PROVIDED, HOWEVER, that notwithstanding the foregoing provisions of this Section
1, a "Change in Control" shall not be deemed to have occurred for purposes of
this Agreement solely because (i) Concord, (ii) an entity in which Concord
directly or indirectly beneficially owns 50% or more of the voting securities,
(iii) any Concord sponsored employee stock ownership plan or any other employee
benefit plan of Concord, or (iv) any corporation or legal person approved by the
Board of Directors prior to the occurrence of the event that, absent such
approval by the Board of Directors, would have constituted a Change in Control,
either files or becomes obligated to file a report or a proxy statement under or
in response to Schedule 13D, Schedule 14D-1, Form 8-K or Schedule 14A (or any
successor schedule, form or report or item therein) under the 1934 Act,
disclosing beneficial ownership by it of shares of Voting Stock, whether in
excess of 33% or otherwise, or because Concord reports that a change in control
of Concord has or may have occurred or will or may occur in the future by reason
of such beneficial ownership.

         (e)      Notwithstanding anything to the contrary in this Agreement, if
the Employee is a Disqualified Individual (as defined in Section 280G of the
Internal Revenue Code of 1986, as amended (the "Code")) and if any portion of
any acceleration of vesting, payment or transfer of property under this
Agreement would be an Excess Parachute Payment (as defined in Section 280G of
the Code) but for the application of this sentence, then the amount of such
acceleration, payment or transfer otherwise payable to the Employee pursuant to
this Agreement shall be reduced to the minimum extent necessary (but in no event
to less than zero) so that no portion of such payment, as so reduced,
constitutes an Excess Parachute Payment; provided, however, that no reduction
shall be made if the net economic effect would be disadvantageous to the
Employee, taking into account all the facts and circumstances including any tax
savings resulting from the reduction.

To do |
According to the agreement excerpt, what percentage of an entity's voting securities must Concord directly or indirectly beneficially own for that entity to fall under item (ii)?

Data shown |
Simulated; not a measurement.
{"film": "amorphous In–Ga oxide (In:Ga = 1:1)", "defect": "none", "method": "Plane-wave PAW DFT in VASP 6.6.1, with the potentials In_d, Ga_d_GW, Zn, O and H, at 450 eV, in a periodic amorphous cell of about 72 metal atoms, made self-consistent at the one k-point (¼, ¼, ¼). Each run begins with a rough one in PBEsol, which in a charged cell gives a BRMIX warning, as it starts from neutral atoms. Every run is a single point at a structure that r²SCAN relaxed in our DFT code, in a cell that a learned potential had quenched. r²SCAN and LAK are meta-GGAs, and HSE06 is a screened hybrid. A quadrupole coupling, as NMR sees it, is C_Q = eQV_zz/h, where V_zz is the largest principal value in size of the electric field gradient at the nucleus, with the atoms at rest and no spin. η is that tensor's asymmetry, from 0 to 1, and near 1 the sign of C_Q means little. Q is 2.85783 for ²H, −25.58 for ¹⁷O, 772 for ¹¹⁵In, 107 for ⁷¹Ga and 122 for ⁶⁷Zn, in mb (Pyykkö, Mol. Phys. 116, 1328, 2018), the last good to 8%. The cores are frozen, so their polarisation is left out. Semicore r²SCAN frees the s and p shells under the metals' d shells, with their _sv_GW potentials at 520 eV. In, Ga and Zn count as bonded to O within 2.65, 2.35 and 2.5 Å, and to H within 2.45, 2.2 and 2.25, and H to O within 1.3.", "film's_making": "The film is modelled by 8 cubic, periodic and stoichiometric cells of 180 atoms, with no surface and no hydrogen of their own. A learned potential cooled each from a melt, at 10 K/ps from 1,900 to 700 K, at no pressure. r²SCAN relaxed the cells to zero pressure, though a cube keeps a shear stress of about 1 GPa, and aged them: it put a vacancy (neutral, and +2) or a proton at each O, or a hydride beside each metal atom, relaxed, undid that and relaxed again, and kept any form that was over 0.04 eV lower with no O–O or metal–metal bond. A wider search can still find lower ones. A sputtered or ALD film isn't made so, and its structure may differ.", "known_errors": "Against PySCF's r²SCAN with all electrons in 11 small molecules, the gradients at In, Ga and Zn were on average 10 to 12% too small with the usual potentials, and 2 to 4% with semicore ones, which free the next s and p shells. With either they were about 4% too small at O, and 3% too large at H. In four cells of amorphous InGaZnO₄, semicore potentials raised In's by 10%, Ga's by 9% and Zn's by 4%. No value here is corrected for that. In five defects' cells with the usual potentials, a cutoff of 600 eV or four k-points moved an element's in r²SCAN by under 1% on average. No larger cell was tried, and no second code has repeated a film.", "lab_check": "Against seven measured couplings of Zn, Ga and O in crystalline oxides and hydroxides, r²SCAN's median miss was 20%, which misses our bar of 15%, LAK's 20% and HSE06's 18%. r²SCAN's were 20 to 26% too small at three Ga, 43% at the one Zn, and up to 17% too large at three O. With semicore potentials, which we tried afterwards, its median miss was 18%. We found none at In or H, or in a film.", "series": "Quadrupole couplings: perfect cells of amorphous In–Ga oxide (In:Ga = 1:1)", "cell": {"name": "cell 1", "atoms": "In36 Ga36 O108", "side_Å": 13.14, "film's_density_g/cm³": 6.02}, "¹¹⁵In": {"columns": "the atom (and its neighbours), its shortest and longest bonds in Å, C_Q in MHz in r²SCAN, LAK, HSE06 and semicore r²SCAN, and η in r²SCAN", "rows": ["0 (6 O) 2.06 2.36 -237 -233 -250 -258 0.10", "1 (6 O) 2.09 2.32 252 249 265 274 0.23", "2 (6 O) 2.11 2.25 -142 -140 -151 -147 0.86", "3 (5 O) 2.09 2.17 266 263 280 300 0.47", "4 (6 O) 2.03 2.41 -296 -296 -313 -318 0.50", "5 (5 O) 2.04 2.21 -150 -148 -160 -155 0.52", "6 (5 O) 2.03 2.21 263 260 276 285 0.81", "7 (5 O) 2.07 2.30 -205 -203 -218 -226 0.89", "8 (5 O) 2.06 2.22 82 80 84 87 0.51", "9 (5 O) 2.01 2.44 178 178 186 -189 0.89", "10 (6 O) 2.02 2.47 -282 -281 -298 -305 0.21", "11 (5 O) 2.07 2.32 357 352 377 400 0.83", "12 (5 O) 2.02 2.42 308 304 323 335 0.78", "13 (6 O) 2.05 2.54 291 289 307 324 0.39", "14 (6 O) 2.07 2.41 201 199 211 195 0.94", "15 (6 O) 2.12 2.55 -200 -197 -211 -225 0.34", "16 (7 O) 2.05 2.42 -318 -315 -335 -338 0.11", "17 (6 O) 2.13 2.24 -63 -63 -66 -67 0.84", "18 (6 O) 2.11 2.28 156 154 163 175 0.81", "19 (6 O) 2.10 2.26 216 214 226 243 0.23", "20 (6 O) 2.05 2.25 -251 -248 -266 -264 0.26", "21 (5 O) 2.08 2.19 234 232 245 263 0.33", "22 (6 O) 2.10 2.27 183 181 193 200 0.46", "23 (7 O) 2.12 2.56 112 110 116 104 0.83", "24 (6 O) 2.08 2.23 -109 -107 -115 -123 0.12", "25 (6 O) 2.10 2.28 104 103 108 112 0.70", "26 (4 O) 2.02 2.09 257 253 268 278 0.33", "27 (5 O) 2.06 2.17 -213 -211 -225 239 0.98", "28 (6 O) 2.10 2.32 249 247 261 261 0.62", "29 (6 O) 2.13 2.45 126 125 132 143 0.81", "30 (6 O) 2.10 2.47 149 147 157 169 0.93", "31 (5 O) 2.06 2.15 260 257 273 287 0.66", "32 (5 O) 2.04 2.23 181 180 190 195 0.81", "33 (6 O) 2.10 2.55 241 237 251 269 0.49", "34 (6 O) 2.07 2.65 234 232 246 247 0.72", "35 (5 O) 2.05 2.25 343 338 360 360 0.58"], "mean_size_of_C_Q_MHz": {"all": {"r²SCAN": 214, "LAK": 212, "HSE06": 225, "semicore r²SCAN": 232}, "the 13 with 5 O": {"r²SCAN": 234, "LAK": 231, "HSE06": 246, "semicore r²SCAN": 256}, "the 20 with 6 O": {"r²SCAN": 199, "LAK": 197, "HSE06": 210, "semicore r²SCAN": 216}}}, "⁷¹Ga": {"columns": "the atom (and its neighbours), its shortest and longest bonds in Å, C_Q in MHz in r²SCAN, LAK, HSE06 and semicore r²SCAN, and η in r²SCAN", "rows": ["36 (5 O) 1.88 2.13 12.6 12.6 13.0 13.9 0.31", "37 (5 O) 1.85 2.07 -17.9 -18.1 -18.5 -19.1 0.95", "38 (4 O) 1.83 1.94 12.9 12.9 13.3 13.6 0.27", "39 (4 O) 1.84 1.90 -8.2 -8.3 -8.5 -9.1 0.83", "40 (4 O) 1.80 1.91 -16.9 -16.9 -17.8 -18.1 0.50", "41 (4 O) 1.80 1.91 -19.2 -19.3 -20.0 -21.0 0.81", "42 (4 O) 1.85 1.90 -15.3 -15.3 -15.8 -16.7 0.34", "43 (4 O) 1.78 1.92 -24.4 -24.3 -25.3 -26.6 0.66", "44 (6 O) 1.93 2.08 -13.9 -14.2 -14.4 -14.8 0.81", "45 (4 O) 1.82 1.96 24.2 24.4 24.8 25.8 0.75", "46 (5 O) 1.88 2.07 16.0 16.2 16.7 17.5 0.41", "47 (4 O) 1.80 1.92 -22.2 -22.4 -23.0 -24.3 0.35", "48 (4 O) 1.81 1.88 14.6 14.6 15.1 16.2 0.61", "49 (6 O) 1.88 2.16 -21.3 -21.5 -22.0 -22.5 0.51", "50 (4 O) 1.81 1.87 12.5 12.4 12.9 13.8 0.67", "51 (4 O) 1.84 1.90 -10.0 -10.0 -10.5 -10.7 0.97", "52 (4 O) 1.82 1.88 11.6 11.7 11.7 12.6 0.78", "53 (4 O) 1.82 1.89 -13.8 -13.7 -14.2 -14.6 0.41", "54 (4 O) 1.80 1.86 -21.3 -21.4 -22.2 -22.8 0.53", "55 (4 O) 1.85 1.94 11.4 11.4 11.6 -12.7 0.96", "56 (4 O) 1.82 1.87 18.2 18.1 18.7 19.8 0.58", "57 (4 O) 1.83 1.86 17.4 17.4 -18.1 18.6 0.99", "58 (5 O) 1.87 2.06 13.9 14.0 14.4 14.4 0.57", "59 (5 O) 1.87 2.01 15.6 15.7 16.2 17.0 0.38", "60 (5 O) 1.88 2.03 -9.6 -9.7 -9.9 -10.2 0.81", "61 (5 O) 1.88 1.98 7.6 7.6 7.8 9.0 0.59", "62 (5 O) 1.82 2.13 17.3 17.3 17.7 18.3 0.03", "63 (4 O) 1.82 1.89 13.5 13.7 14.0 14.6 0.55", "64 (5 O) 1.84 2.18 -15.3 -15.5 -15.9 -16.5 0.50", "65 (5 O) 1.82 2.15 -19.4 -19.5 -20.3 -21.1 0.34", "66 (5 O) 1.92 2.01 11.4 11.3 11.6 12.3 0.61", "67 (5 O) 1.88 2.09 -19.2 -19.3 -19.8 -21.3 0.23", "68 (4 O) 1.82 1.95 -25.1 -25.3 -26.1 -27.7 0.77", "69 (4 O) 1.84 1.93 -19.8 -19.9 -20.7 -21.1 0.81", "70 (4 O) 1.83 1.91 35.3 35.3 36.4 38.1 0.35", "71 (5 O) 1.88 2.09 -7.9 -8.1 -8.2 -8.0 0.54"], "mean_size_of_C_Q_MHz": {"all": {"r²SCAN": 16.3, "LAK": 16.4, "HSE06": 16.9, "semicore r²SCAN": 17.6}, "the 21 with 4 O": {"r²SCAN": 17.5, "LAK": 17.5, "HSE06": 18.1, "semicore r²SCAN": 19.0}, "the 13 with 5 O": {"r²SCAN": 14.1, "LAK": 14.2, "HSE06": 14.6, "semicore r²SCAN": 15.3}}}, "¹⁷O": {"columns": "the atom (and its neighbours), its shortest and longest bonds in Å, C_Q in MHz in r²SCAN, LAK, HSE06 and semicore r²SCAN, and η in r²SCAN", "rows": ["72 (In2Ga2) 2.01 2.18 2.65 2.58 -2.76 2.64 0.98", "73 (InGa2) 1.82 2.19 6.79 6.46 6.95 6.80 0.20", "74 (In3Ga) 1.90 2.29 0.47 -0.53 -0.40 -0.47 0.99", "75 (In3) 2.08 2.18 4.43 4.10 4.68 4.42 0.33", "76 (In4) 2.08 2.23 1.36 1.18 1.53 1.35 0.87", "77 (In4) 2.12 2.35 2.48 -2.19 2.76 2.48 0.94", "78 (In3) 2.06 2.19 4.79 4.30 5.12 4.77 0.44", "79 (In3) 2.04 2.10 5.17 4.71 5.47 5.16 0.52", "80 (In2Ga) 1.82 2.15 5.68 5.31 5.89 5.69 0.50", "81 (InGa2) 1.83 2.15 5.56 5.17 5.79 5.56 0.57", "82 (In2Ga) 1.88 2.12 5.92 5.66 6.12 5.91 0.39", "83 (In2Ga) 1.93 2.18 4.31 3.96 4.57 4.31 0.45", "84 (InGa2) 1.85 2.05 5.74 5.41 5.92 5.75 0.26", "85 (InGa2) 1.86 2.16 3.70 3.45 3.88 3.70 0.91", "86 (In2Ga) 1.95 2.07 5.62 5.20 5.88 5.62 0.30", "87 (In3Ga) 2.05 2.23 1.45 1.29 1.60 1.45 0.80", "88 (InGa2) 1.88 2.17 4.38 4.01 4.61 4.40 0.53", "89 (InGa2) 1.84 2.11 5.22 4.81 5.43 5.22 0.40", "90 (In3Ga) 1.98 2.32 2.45 2.23 2.61 2.43 0.56", "91 (Ga3) 1.85 2.08 5.41 5.07 5.63 5.43 0.79", "92 (In3) 2.02 2.16 6.21 5.76 6.49 6.21 0.46", "93 (In2Ga2) 1.85 2.36 2.82 2.71 2.91 2.82 0.56", "94 (InGa2) 1.81 2.14 4.29 4.00 4.50 4.30 0.61", "95 (In3Ga) 1.88 2.33 -2.33 -2.26 -2.40 -2.34 0.85", "96 (In2Ga) 1.90 2.10 5.28 4.97 5.47 5.27 0.59", "97 (In2Ga) 1.92 2.24 3.76 3.50 3.99 3.76 0.26", "98 (InGa2) 1.82 2.16 5.57 5.25 5.76 5.58 0.36", "99 (In2Ga) 1.83 2.09 4.89 4.42 5.18 4.89 0.41", "100 (In2Ga) 1.89 2.19 5.06 4.60 5.34 5.06 0.63", "101 (In3Ga) 1.92 2.28 4.00 3.78 4.16 4.00 0.75", "102 (In3Ga) 1.91 2.44 -2.03 -1.92 -2.14 -2.00 0.34", "103 (InGa3) 1.90 2.26 -3.55 -3.43 -3.62 -3.57 0.59", "104 (In2Ga) 1.83 2.14 4.99 4.61 5.23 5.00 0.56", "105 (InGa2) 1.86 2.14 4.45 4.12 4.67 4.46 0.28", "106 (In2Ga2) 1.87 2.54 3.81 3.65 3.92 3.82 0.61", "107 (In3Ga) 1.84 2.30 -2.97 -2.88 -3.02 -2.97 0.58", "108 (InGa2) 1.84 2.17 4.69 4.35 4.93 4.71 0.80", "109 (InGa2) 1.83 2.13 4.38 4.09 4.56 4.39 0.08", "110 (Ga3) 1.89 1.94 6.69 6.36 6.88 6.71 0.30", "111 (Ga3) 1.81 2.05 4.99 4.62 5.25 5.01 0.55", "112 (In2Ga2) 1.87 2.48 -3.23 -3.13 -3.29 -3.22 0.78", "113 (InGa2) 1.80 2.09 2.96 2.76 3.09 2.96 0.86", "114 (InGa2) 1.84 2.12 3.70 3.42 3.89 3.70 0.33", "115 (In3Ga) 1.85 2.55 2.67 2.42 2.87 2.66 0.63", "116 (In3Ga) 1.88 2.56 4.01 3.76 4.19 3.99 0.35", "117 (In2Ga2) 1.94 2.42 2.99 2.90 3.05 2.99 0.83", "118 (In2Ga2) 1.93 2.15 -1.81 -1.69 -1.91 -1.82 0.67", "119 (In2Ga2) 1.92 2.28 -2.63 -2.54 -2.67 -2.63 0.81", "120 (In4) 2.11 2.47 -1.32 -1.25 -1.35 -1.32 0.85", "121 (In3) 2.06 2.12 4.57 4.16 4.85 4.55 0.69", "122 (InGa2) 1.85 2.09 2.69 2.50 2.81 2.71 0.94", "123 (In2Ga) 1.84 2.16 3.91 3.70 4.05 3.90 0.89", "124 (InGa2) 1.90 2.24 5.86 5.57 6.05 5.87 0.20", "125 (Ga3) 1.82 1.93 5.25 4.94 5.43 5.28 0.46", "126 (In2Ga) 1.83 2.12 6.08 5.75 6.27 6.07 0.36", "127 (In2Ga) 1.80 2.22 3.86 3.68 3.96 3.85 0.65", "128 (In2Ga) 1.84 2.13 5.58 5.15 5.86 5.58 0.66", "129 (In3Ga) 2.03 2.29 -1.71 -1.63 -1.82 -1.71 0.85", "130 (In2Ga) 1.85 2.25 -5.15 -4.78 -5.39 -5.16 0.77", "131 (In3Ga) 1.90 2.36 -3.19 -3.03 -3.29 -3.19 0.83", "132 (Ga3) 1.88 2.08 6.27 5.96 6.46 6.29 0.33", "133 (In3Ga) 1.86 2.32 -2.75 -2.61 -2.83 -2.74 0.35", "134 (In3Ga) 1.85 2.24 4.57 4.37 4.75 4.58 0.38", "135 (In2Ga) 1.84 2.19 3.79 3.51 3.96 3.79 0.77", "136 (InGa2) 1.90 2.07 5.80 5.54 5.96 5.80 0.27", "137 (In2Ga) 1.94 2.19 -4.16 -4.02 -4.30 -4.15 0.86", "138 (InGa2) 1.82 2.16 4.86 4.44 5.12 4.87 0.78", "139 (Ga3) 1.86 1.94 6.49 6.11 6.67 6.50 0.35", "140 (InGa2) 1.84 2.08 5.56 5.31 5.72 5.57 0.11", "141 (In2Ga) 1.87 2.21 3.82 3.61 4.00 3.82 0.24", "142 (InGa2) 1.86 2.13 4.72 4.30 4.98 4.74 0.69", "143 (In3Ga) 1.91 2.25 3.02 2.89 3.08 3.00 0.42", "144 (In3Ga) 1.87 2.30 -1.78 -1.68 -1.87 -1.80 0.87", "145 (In2Ga) 1.95 2.14 4.05 3.75 4.26 4.05 0.35", "146 (In3Ga) 1.93 2.55 2.65 2.46 2.77 2.65 0.71", "147 (InGa2) 1.86 2.07 5.69 5.31 5.94 5.69 0.53", "148 (In2Ga2) 1.91 2.29 -2.71 -2.63 -2.74 -2.71 0.48", "149 (InGa2) 1.93 2.18 4.86 4.60 5.05 4.87 0.45", "150 (In2Ga) 2.02 2.10 3.80 3.61 3.94 3.79 0.84", "151 (InGa2) 1.80 2.05 5.73 5.33 5.97 5.74 0.54", "152 (In2Ga) 1.82 2.15 4.98 4.57 5.24 4.97 0.68", "153 (In2Ga) 1.88 2.09 4.98 4.52 5.27 4.98 0.93", "154 (In2Ga) 1.84 2.24 5.64 5.31 5.86 5.65 0.57", "155 (InGa2) 1.83 2.11 5.83 5.38 6.08 5.83 0.47", "156 (InGa2) 1.84 2.18 5.46 5.13 5.66 5.47 0.78", "157 (In4) 2.10 2.25 -1.95 -1.82 -2.04 -1.93 0.74", "158 (In2Ga2) 1.83 2.47 4.01 3.74 4.17 4.02 0.48", "159 (In4) 2.18 2.35 1.78 1.58 1.90 1.78 0.66", "160 (In2Ga2) 1.95 2.65 3.36 3.16 3.53 3.36 0.88", "161 (InGa3) 1.92 2.19 -1.56 -1.54 1.59 -1.57 0.95", "162 (In3Ga) 1.92 2.42 -3.78 -3.60 -3.91 -3.78 0.30", "163 (Ga3) 1.84 2.07 4.65 4.37 4.81 4.65 0.18", "164 (InGa2) 1.83 2.10 3.35 3.17 3.48 3.35 0.80", "165 (In2Ga) 1.88 2.32 4.77 4.56 4.87 4.77 0.33", "166 (InGa2) 1.85 2.19 5.97 5.58 6.19 5.98 0.56", "167 (InGa2) 1.82 2.11 6.31 5.92 6.51 6.31 0.29", "168 (In3Ga) 1.87 2.41 -2.12 -1.99 -2.25 -2.12 0.46", "169 (InGa2) 1.86 2.19 5.18 4.82 5.38 5.19 0.32", "170 (In2Ga) 1.86 2.14 4.81 4.60 4.96 4.80 0.39", "171 (In2Ga2) 1.93 2.25 -3.02 -2.90 -3.11 -3.02 0.84", "172 (In2Ga) 1.85 2.12 6.12 5.67 6.37 6.12 0.37", "173 (Ga3) 1.80 1.99 5.18 4.84 5.38 5.19 0.43", "174 (In2Ga) 1.90 2.12 4.56 4.13 4.87 4.56 0.22", "175 (In2Ga2) 1.82 2.45 -2.84 -2.61 -2.98 -2.86 0.61", "176 (In2Ga2) 1.92 2.32 3.52 3.34 3.60 3.50 0.27", "177 (In4) 2.10 2.16 1.39 -1.32 1.48 1.37 0.96", "178 (InGa2) 1.78 2.05 -4.28 -4.11 -4.37 -4.28 0.86", "179 (InGa3) 1.88 2.15 -2.55 -2.47 -2.63 -2.57 0.46"], "mean_size_of_C_Q_MHz": {"all": {"r²SCAN": 4.12, "LAK": 3.86, "HSE06": 4.29, "semicore r²SCAN": 4.12}, "the 68 with 3 metals": {"r²SCAN": 4.99, "LAK": 4.66, "HSE06": 5.2, "semicore r²SCAN": 4.99}, "the 40 with 4 metals": {"r²SCAN": 2.63, "LAK": 2.49, "HSE06": 2.74, "semicore r²SCAN": 2.63}}}, "run_times": ["r²SCAN ground state, with core levels and field gradients, in VASP (180 atoms): 832 s on 16 vCPUs (AMD EPYC).", "LAK ground state, with core levels and field gradients, in VASP (180 atoms): 1,675 s on 16 vCPUs (AMD EPYC).", "HSE06 ground state, with core levels and field gradients, in VASP (180 atoms): 3,606 s on 16 vCPUs (AMD EPYC).", "semicore r²SCAN ground state, with core levels and field gradients, in VASP (180 atoms): 3,219 s on 16 vCPUs (AMD EPYC)."]}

Result for this task |
50% or more